Philharmonic Dining Rooms, Liverpool We get the last free table, and Janet says she would pay.

Philharmonic Dining Rooms, Liverpool We were not hungry, so Jools and I share nachos, Magnus also has them, and Janet has soup.

And we took in the delights of the pub, all marble, carved wood and mosaics.

Just wonderful.

And the beer was good too.

From there we walked along the street to the Catholic Cathedral. Finished in the 1960s, it is a wonderful building, round, for the most part. BUt we got soaked walking there, so was a relief to get inside. I wiped my camera lens and got snapping.

The church was once going to be larger that St Peter's in Rome, but the money ran out. The crypt for that was built, but we did not have time to visit that, and you had to pay and photography is not allowed.

So, we walk to catch a bus to take us back into the city.

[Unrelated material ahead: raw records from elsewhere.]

A fitted model's guesses for known or invented materials (not simulated directly):

Within ML-r2SCAN+rVV10, amorphous In25Te60S15 (remark: a learned potential made the glass) is found to have a Young's modulus of 24.3 GPa.
Within ML-r2SCAN+rVV10, amorphous As2Te53Se45 (remark: a learned potential made the glass) is found to have a Young's modulus of 16.6 GPa.
Within ML-r2SCAN+rVV10, glassy P2O5-La2O3-Al2O3 (molar ratio 51:32:17) (remark: a learned potential made the glass) is found to have a Young's modulus of 63 GPa.
glassy TiO2-Al2O3 (molar ratio 83.7:16.3) was studied in ML-r2SCAN+rVV10 (remark: a learned potential made the glass), where its Young's modulus equals 135 GPa.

Task: estimate the ML-r²SCAN+rVV10 result for Ac2 Ba1 Se4 in Pnma.
Answer: distance to the next conduction band 0.26 eV

Q: What does ML-r2SCAN give for Au1 Cu3 Se2 in R-3m?
A: The distance to the next conduction band is 0.43 eV.

Q: What does ML-r²SCAN+rVV10 give for Ge10H10BiN11 in Pmc21?
A: The distance to the next conduction band is 0.15 eV.

Task: estimate the ML-r2SCAN result for Br1 Na3 O4 in Pmn2_1.
Answer: distance to the next conduction band 0.03 eV

Q: What does ML-r2SCAN give for Al1 Ge3 O9 Sc1 in P-1?
A: The distance to the next conduction band is 1.63 eV.

Task: estimate the ML-r²SCAN+rVV10 result for C15H14N2O in P-1.
Answer: distance to the next conduction band 0.07 eV

Task: estimate the ML-r²SCAN+rVV10 result for NaAcS2 in R-3m.
Answer: distance to the next conduction band 2.13 eV

Q: What does ML-r2SCAN give for O9 Tm2 Y4 in C2/c?
A: The distance to the next conduction band is 0.49 eV.

Q: What does ML-r2SCAN give for Mg1 O7 Si2 Sr2 in P-42_1m?
A: The distance to the next conduction band is 1.63 eV.

Task: estimate the ML-r2SCAN result for K4 O12 Pa3 Ta1 in Im-3m.
Answer: distance to the next conduction band 0.02 eV

Task: estimate the ML-r²SCAN+rVV10 result for C9H15W3O in P-1.
Answer: distance to the next conduction band 0.18 eV

Task: estimate the ML-r²SCAN+rVV10 result for K1 Rb1 Sb2 Zn2 in C2/m.
Answer: distance to the next conduction band 0.28 eV

Q: What does ML-r²SCAN+rVV10 give for As1 Li1 P1 in C2/c?
A: The distance to the next conduction band is 0.47 eV.

Q: What does ML-r²SCAN+rVV10 give for Cl1 H12 N1 Si5 in P2_1/m?
A: The distance to the next conduction band is 0.04 eV.

Task: estimate the ML-r²SCAN+rVV10 result for K2NaLi2Y3Cl14 in P1.
Answer: distance to the next conduction band 0.05 eV

Q: What does ML-r2SCAN give for Li2MgBr4 in Pnma?
A: The distance to the next conduction band is 0.74 eV.

Q: What does ML-r2SCAN give for Ge1 Pd1 Pt2 Ti2 in Pm?
A: The distance to the next conduction band is 0.06 eV.

Q: What does ML-r2SCAN give for N6 P2 Sr1 Zn3 in P-3m1?
A: The distance to the next conduction band is 1.44 eV.

Q: What does ML-r²SCAN+rVV10 give for C13H14N6As3 in P-1?
A: The distance to the next conduction band is 0.17 eV.

Q: What does ML-r²SCAN+rVV10 give for Cs4 Ge1 O4 in P-1?
A: The distance to the next conduction band is 0.88 eV.

Q: What does ML-r2SCAN give for Ba1 In1 O6 Sb1 Sr1 in F-43m?
A: The distance to the next conduction band is 3.79 eV.

Task: estimate the ML-r2SCAN result for Lu1 Nd15 O24 in C2.
Answer: distance to the next conduction band 0.52 eV

Q: What does ML-r2SCAN give for tripod kagome Nd3Mg2Sb3O14?
A: The distance to the next conduction band is 1.54 eV.

Q: What does ML-r²SCAN+rVV10 give for Ge1 S10 Sb4 Sr2 in P4_2/mbc?
A: The distance to the next conduction band is 0.11 eV.

Task: estimate the ML-r2SCAN result for C1 O5 Sr3 in I4/mcm.
Answer: distance to the next conduction band 0.09 eV

Q: What does ML-r²SCAN+rVV10 give for H10 N6 P2 S1 in P2_1/c?
A: The distance to the next conduction band is 0.31 eV.

Task: estimate the ML-r2SCAN result for Cs2Ra(SO3)2 in R-3m.
Answer: distance to the next conduction band 0.15 eV

Task: estimate the ML-r²SCAN+rVV10 result for Ca4 P2 Te1 in P3_2.
Answer: distance to the next conduction band 0.05 eV

Q: What does ML-r²SCAN+rVV10 give for Bi2 Br4 Po2 Sr1 in P2_1/m?
A: The distance to the next conduction band is 0.32 eV.

Task: estimate the ML-r2SCAN result for Ge2 Se1 Te1 in R-3m.
Answer: distance to the next conduction band 0.29 eV

Task: estimate the ML-r2SCAN result for Ag2 Bi1 S4 Sc1 in Pmn2_1.
Answer: distance to the next conduction band 0.06 eV

Task: estimate the ML-r2SCAN result for Rb3Sn(HF2)F6 in C2/c.
Answer: distance to the next conduction band 1.58 eV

Machine-learning estimates for materials that may not exist.

Crystal & Theory & Remark & Index of refraction at 633 nm \\
\hline
melt-quenched amorphous (ZrO$_{2}$)$_{0.773}$(Lu$_{2}$O$_{3}$)$_{0.227}$ & ML-r2SCAN with HSE06's shift & a learned potential made the glass; this method failed a lab check & 2.11 \\
melt-quenched amorphous (HfO$_{2}$)$_{0.75}$(GeO$_{2}$)$_{0.25}$ & ML-r2SCAN with HSE06's shift & a learned potential made the glass; this method failed a lab check & 2.01 \\
amorphous ZrO$_{2}$-Al$_{2}$O$_{3}$-SiO$_{2}$ (molar ratio 67.5:20.5:12) & ML-r2SCAN with HSE06's shift & a learned potential made the glass; this method failed a lab check & 1.98 \\
melt-quenched amorphous (ZnO)$_{0.72}$(GeO$_{2}$)$_{0.138}$(Ga$_{2}$O$_{3}$)$_{0.058}$(SnO$_{2}$)$_{0.085}$ & ML-r2SCAN with HSE06's shift & a learned potential made the glass; this method failed a lab check & 1.98 \\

{"compound": "TlAs₄O₆Br", "space_group": "P6/mmm", "method": "ML-r²SCAN", "predicted smallest direct gap [eV]": 3.93}
{"compound": "Ca₂SeCl₂", "space_group": "P3̄m1", "method": "ML-r2SCAN+rVV10", "predicted smallest direct gap [eV]": 4.35}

Estimates from a network trained on simulations for known or invented materials (not simulated directly).

MgCdSe2 (R3m) | ML-r²SCAN+rVV10 | universal anisotropy index A^U: 0.96
RhSn₄Ti (I4/mcm) | ML-DFT (r2SCAN) | universal anisotropy index A^U: 0.52
BiGa₂O₆ (P4₂/mnm) | ML-DFT (r2SCAN) | universal anisotropy index A^U: 1.43
Fe₃Li₃Na₃O₁₆P₄ (I2₁3) | ML-r²SCAN+U | universal anisotropy index A^U: 0.140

Im-3m W(111) on P6/mmm ScB2(11-20) | ML-r2SCAN+rVV10 (remark: this method failed a lab check) | work of separation per unit area: 4.93 J/m²
Tm₂O₂S(0001) (P-3m1) deposited on RuGe(110) (P2₁3) | ML-r2SCAN+rVV10 (remark: this method failed a lab check) | work of separation per unit area: 1.09 J/m²
PbTi₃O₇(001) (P2₁/m) deposited on Ba₄As₂O(001) (I4/mmm) | ML-r2SCAN+rVV10 (remark: this method failed a lab check) | work of separation per unit area: 1.25 J/m²
PdS₂(001) (Pbca) deposited on BiFeO₃(11-20) (R3c) | ML-r2SCAN+rVV10 (remark: this method failed a lab check) | work of separation per unit area: 0.47 J/m²
GeTe(11-20) (R3m) deposited on LiF(100) (Fm-3m), fit 2 | ML-r2SCAN+rVV10 (remark: this method failed a lab check) | work of separation per unit area: 0.22 J/m²
Cmc21 Si2N2O(010) on Fm-3m PbS(110) | ML-r2SCAN+rVV10 (remark: this method failed a lab check) | work of separation per unit area: 1.23 J/m²
MoSe₂(0001) (P6₃/mmc) deposited on InF₃(0001) (R-3c) | ML-r2SCAN+rVV10 (remark: this method failed a lab check) | work of separation per unit area: 0.24 J/m²
Sc₂O₃(100) (Ia-3) deposited on CaTiO₃(001) (Pnma) | ML-r2SCAN+rVV10 (remark: this method failed a lab check) | work of separation per unit area: 1.63 J/m²
Dy(10-11) (P6₃/mmc) deposited on CdSe(10-10) (P6₃mc) | ML-r2SCAN+rVV10 (remark: this method failed a lab check) | work of separation per unit area: 2.04 J/m²
TaB(010) (Cmcm) deposited on Cu(100) (Fm-3m), fit 4 | ML-r2SCAN+rVV10 (remark: this method failed a lab check) | work of separation per unit area: 4.30 J/m²
TiC(100) (Fm-3m) deposited on SnO₂(110) (P4₂/mnm) | ML-r2SCAN+rVV10 (remark: this method failed a lab check) | work of separation per unit area: 1.23 J/m²
LiPb(10-11) (R-3m) deposited on Pr₂O₂Te(102) (I4/mmm) | ML-r2SCAN+rVV10 (remark: this method failed a lab check) | work of separation per unit area: 0.90 J/m²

At least the rain had stopped, but the wind had got up and was nearly gale force.

From the bus station we walked through one of the malls to Central Station, to catch a train out of the city, under the Mersey to the Wirral.

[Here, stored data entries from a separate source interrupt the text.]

BaGe2O5 in No. 64, Sb-on-Ge substitution (SbGe), at the allowed chemical potentials that minimize its formation energy
functional: ML-r²SCAN with HSE06 band edges
remark: further charges may be stable
defect formation energy E^f for a mid-gap Fermi level: -0.65 eV

Sb2Te2Se in No. 166, Te vacancy (VTe), at the allowed chemical potentials that minimize its formation energy
functional: ML-r²SCAN+rVV10 with HSE06 band edges
remark: further charges may be stable
defect formation energy E^f for a mid-gap Fermi level: 1.24 eV

Ti2Se9 in P-1, N on Se's site, in the growth that favours it most
functional: ML-r²SCAN+rVV10 with HSE06 band edges
remark: further charges may be stable
defect formation energy E^f for a mid-gap Fermi level: 2.81 eV

NdPS in No. 62, Cl-on-S substitution (ClS), at the allowed chemical potentials that minimize its formation energy
functional: ML-r²SCAN with HSE06 band edges
remark: further charges may be stable
defect formation energy E^f for a mid-gap Fermi level: -0.30 eV

CaV2PdW2O13 in No. 44, O vacancy (Vac_O), at the allowed chemical potentials that minimize its formation energy
functional: ML-r²SCAN with HSE06 band edges
remark: further charges may be stable
defect formation energy E^f for a mid-gap Fermi level: 1.46 eV

scheelite ZrGeO4, Ge antisite on the Zr site (GeZr), at the allowed chemical potentials that minimize its formation energy
functional: ML-r²SCAN with HSE06 band edges
remark: further charges may be stable
defect formation energy E^f for a mid-gap Fermi level: 2.18 eV

SrCdP2O7 in No. 14, H in an interstitial position (H_i)
functional: an ML model of the study of a defect (r²SCAN, against HSE06's band edges)
remark: further charges may be stable
E_form (mid-gap Fermi level, growth conditions favoring the defect): 0.93 eV

AgMg2AlTe4 in No. 121, O in an interstitial position (O_i)
functional: an ML model of the study of a defect (r²SCAN+rVV10, against HSE06's band edges)
remark: further charges may be stable
E_form (mid-gap Fermi level, growth conditions favoring the defect): 2.60 eV

GaAl3N4 in No. 6, C-on-N substitution (CN)
functional: an ML model of the study of a defect (r²SCAN, against HSE06's band edges)
remark: further charges may be stable
E_form (mid-gap Fermi level, growth conditions favoring the defect): 2.76 eV

Y2Hf17ZrO39 in No. 227, Hf vacancy (VHf), at the allowed chemical potentials that minimize its formation energy
functional: ML-r²SCAN with HSE06 band edges
remark: further charges may be stable
defect formation energy E^f for a mid-gap Fermi level: 2.40 eV

Zn4Te3Se in No. 215, Cl-on-Se substitution (ClSe)
functional: an ML model of the study of a defect (r²SCAN+rVV10, against HSE06's band edges)
remark: further charges may be stable
E_form (mid-gap Fermi level, growth conditions favoring the defect): 0.74 eV

Pr2Br5 in No. 11, Mg-on-Pr substitution (MgPr)
functional: an ML model of the study of a defect (r²SCAN+rVV10, against HSE06's band edges)
remark: further charges may be stable
E_form (mid-gap Fermi level, growth conditions favoring the defect): 0.72 eV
# Predictions of a model fitted to DFT for real and hypothetical materials

Calculations on La₂Fe₂CN₃ (Cc, No. 9) with ML-r2SCAN yield a resistivity at 300 K of 143 μΩ cm.

Calculations on Hf2TiC (P63/mmc) with ML-r2SCAN yield a resistivity at 300 K of 54 μΩ cm.

Calculations on YCu₂ (Imma, No. 74) with ML-r2SCAN yield a resistivity at 300 K of 30 μΩ cm.

Calculations on RbHf2Zr3N6 (P-6m2) with ML-r2SCAN yield a resistivity at 300 K of 39 μΩ cm.

With ML-r2SCAN, we obtain for ZrNiP₂ (P4/nmm, No. 129) a resistivity at 300 K of 26 μΩ cm.

Calculations on Na₂ZnGe (Cmcm, No. 63) with ML-r2SCAN yield a resistivity at 300 K of 86 μΩ cm.

With ML-r2SCAN, we obtain for LaGa₂Al₂ (I4/mmm, No. 139) a resistivity at 300 K of 22 μΩ cm.

Calculations on TaHf3 (Immm) with ML-r2SCAN yield a resistivity at 300 K of 39 μΩ cm.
{"compound": "ordered Ba₀.₂₅Sr₁.₅Ca₀.₂₅Si₀.₅Ge₀.₅", "space_group": "No. 12", "system": "Sr antisite on the Ba site", "method": "ML-HSE", "remark": "further charges may be stable", "(0/−) thermodynamic transition level above the valence band edge [eV]": 0.81}
{"compound": "CdGaPS", "space_group": "No. 160", "method": "ML-r2SCAN and r2SCAN+rVV10", "total (electronic + ionic) dielectric constant": 10.3}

Magnus has invited us for dinner at his home in West Kirby, which was at the end of the line.

We were cold and footsore, so did not look round the town much, instead walked to his house for a brew, as his wife, Linda, finished preparations for dinner.

Linda brought us smoked salmon, followed by beef with vegetables and cheesy mash. Lovely. And very hearty.

We talk long and wonderful it was too.

But outside darkness fell, and we had to catch the train back into the city, and the journey was half an hour.

So we said our goodbyes, and Jools and I along with Janet walked back to the station to catch the train at ten.

The train rattled and shook its way back across the Wirral, then down under the river, screeching through the tunnels, back to the very station we wanted, and after going up two flights of escalators, we were back at the lobby of the block we were staying at.

Up the in the lift, and into the room, very tired.

I put in earplugs, and soon was sound asleep, the part carried on outside, but I heard little.